A year ago, I discovered a group of people from different aspects of life, all connected by the love of yoga. We hang out after a yoga class, joined outreach programs, even went to a retreat in Moalboal. Suddenly I found my satsang in the midst of Cebu. Everyone was special, everyone was quirky. I learned from these people, I was inspired by them. Friendships were formed, everyone was embraced with acceptance. Now I hardly see these people anymore. Some of them have moved to other places. Those that have I bonded with have formed new relationships. I think some of them may have stopped doing yoga. Once in a while there would be a gathering for yogis, a workshop, an outreach. Most of the time I would beg off, either I would be working, it is too far away, I need my rest, some other excuses. I guess it is hard to recreate the magic we had, maybe the right people came together at the right time. Who really knows? As I continue with my yoga practice, I continue to look for another satsang to be part of.
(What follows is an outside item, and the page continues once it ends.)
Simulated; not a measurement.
{"formula": "BaMg2In3", "space_group": "Cmcm", "property": "optical response and colour of a metal", "method": {"name": "r²SCAN", "program": "dft", "known_error": "In our tests on 21 metals, its reflectance near 633 nm missed the measured one by 4 percentage points in the median, but by 19 to 28 in copper, TiN and AuAl₂, and in an earlier test by 38 in VN."}, "notes": ["The spectrum is that of independent particles, without local fields or spin–orbit coupling. The free electrons' damping isn't calculated, but taken as 0.1 eV. The transitions between bands are smeared by 0.1 eV, and their lifetimes, which would smooth peaks and dips, are left out.", "A reflectance is a flat surface's at normal incidence, and the colour is that of its mirror reflection in daylight. They and ε are means over polarisations. The film is free-standing and has that mean ε, and the sunlight is AM1.5G. The sphere is far smaller than the wavelength, and a value for a range is a mean over photon energy.", "The lowest plasmon is taken as the first energy at which ε₁ rises through zero with an ε₂ under 2, or under 5 if that zero is sharp. The strongest peak of energy loss can lie far higher. Over 8 eV ε₁ often grazes zero, so the plasmon can be many eV wide, and another zero could have counted. Its energy hasn't been tested against measurement."], "values": {"unscreened_plasma_energy_of_free_electrons_eV": 3.73, "least_unscreened_plasma_energy_over_polarisations_eV": 3.0, "polarisation_of_plasmon_and_onset": "along c", "lowest_plasmon_eV": 10.36, "interband_onset_eV": null, "reflectance_percent": {"450 nm": 67, "550 nm": 67, "633 nm": 66, "650 nm": 66}, "permittivity_at_633_nm": {"ε1": -10, "ε2": 27}, "interband_ε2": {"0.5 eV": 60, "0.75 eV": 41, "1 eV": 29, "1.25 eV": 34, "1.5 eV": 37, "2 eV": 26, "3 eV": 11, "5 eV": 3.0}, "plasmonic_quality_−ε1/ε2_at_633_nm": 0.38, "colour_CIELAB": {"L*": 85, "a*": 0, "b*": 0, "C*": 0}, "sunlight_absorbed_by_an_opaque_piece_percent": 34, "daylight_through_a_10_nm_film_percent": 18, "width_of_hyperbolic_range_eV": 0.0, "absorption_of_a_small_sphere_in_water_um2_per_um3": {"400 to 700 nm": 13, "700 to 1350 nm": 4.0}, "mean_interband_ε2_from_800_to_2500_nm": 38}, "structure": {"cell": {"a": 11.922, "b": 9.545, "c": 6.087}, "sites": [["Ba", "4c", 0, 0.1739, 0.25], ["Mg", "8e", 0.2835, 0, 0], ["In", "4c", 0, 0.5543, 0.25], ["In", "8g", 0.1826, 0.7743, 0.25]], "relaxed_in": "r²SCAN", "starting_structure": "a calculated one from the Alexandria database"}, "ground_state": {"method": "r²SCAN", "program": "dft", "energy_above_hull_meV_per_atom": 91, "magnetic_order": "none"}, "notes_on_the_results": {"notes": ["The free electrons' plasma energy is 3.73 eV (3.0 along a, 3.0 along b and 4.9 along c). The plasmon is given for light polarised along c, where the crystal conducts best. With the transitions between bands, the lowest plasmon lies at 10.36 eV, where that polarisation's ε₁ rises through zero and ε₂, with the free electrons' part, is 0.25.", "Up to 8 eV, the mean ε₂ of the transitions between bands has a local peak of 38 at 1.4 eV. For light polarised along c, the ε₂ of the transitions between bands is already over 1 at 0.3 eV, the lowest energy that is looked at, so no onset is given. A clear window, in which it stays under 1 just above the plasmon, is looked for only where the plasmon lies under 5 eV.", "The absorption of a small sphere of it in water has no strong, clear peak between 0.5 and 5 eV, but rises to 162 μm² per μm³ by 5 eV. The sphere's plasmon needs ε₁ near −3.5 and a small ε₂.", "From 0.84 eV to 1.51 eV, ε₁ is negative for one polarisation and positive for another. But to count as hyperbolic it has to be larger in size than ε₂ in both, and no such range is 0.05 eV wide. Within that stretch it comes nearest at 1.10 eV, where ε is 5.3 + 33i along a, 13 + 32i along b and −11 + 26i along c."]}, "run_times": {"this_property": ["r²SCAN single point with independent-particle optics (12 atoms, 192 k-points, 96-point k-mesh for the optics, 175 bands, k·p interpolation between the k-points): 93 s on 4 vCPUs (AMD EPYC)."]}}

Last year, I accepted a challenge at work hoping it would mean opportunities for me. My job title remained the same but I got more work which I was not financially compensated. The new responsibilities were not a good fit for me. It gave me more stress than I wanted to have in my life. Finally it made me realize that I want to scale down my work life. I am currently looking for an online job that would cover my normal expenses and maybe even a little savings. With an online job, I will have free time for yoga, books, travel and other pleasures in life. I am still searching for an online job, for now this is what I want from the universe.
My first international travel since I came home in 2007 was last year’s business trip to Japan. It was scheduled suddenly that it left me frazzled getting my visa, my money, etc. I was not in a good mood when I left, if the Japanese immigration officer denied my entry I would have been more than happy to take the flight back home. During the two weeks I was there, I worked during the Holy Week and ignored my birthday. It was good to be back in Japan after 14 years but I was elated to come home. Last February’s trip to Kuala Lumpur was impulsive, fun and eye opening. After a long time, my wanderlust was ignited again. I want to go to Bali, Vietnam, Cambodia, India and any country with no visa for Filipinos. I am looking for a travel companion but either they have no money or have other priorities. I am afraid to go alone because I feel like I would just hole up in the hotel room instead of exploring what the place has to offer. I also have to let go of all of this negative emotion inside me, I don’t want to be burdened when I travel.
Now that I have entered another decade, I want to change direction. I want to enjoy life. I want to use the money I have saved all of these years. I want to say I have lived my life instead of merely passing time. Things change but somehow it still feels the same.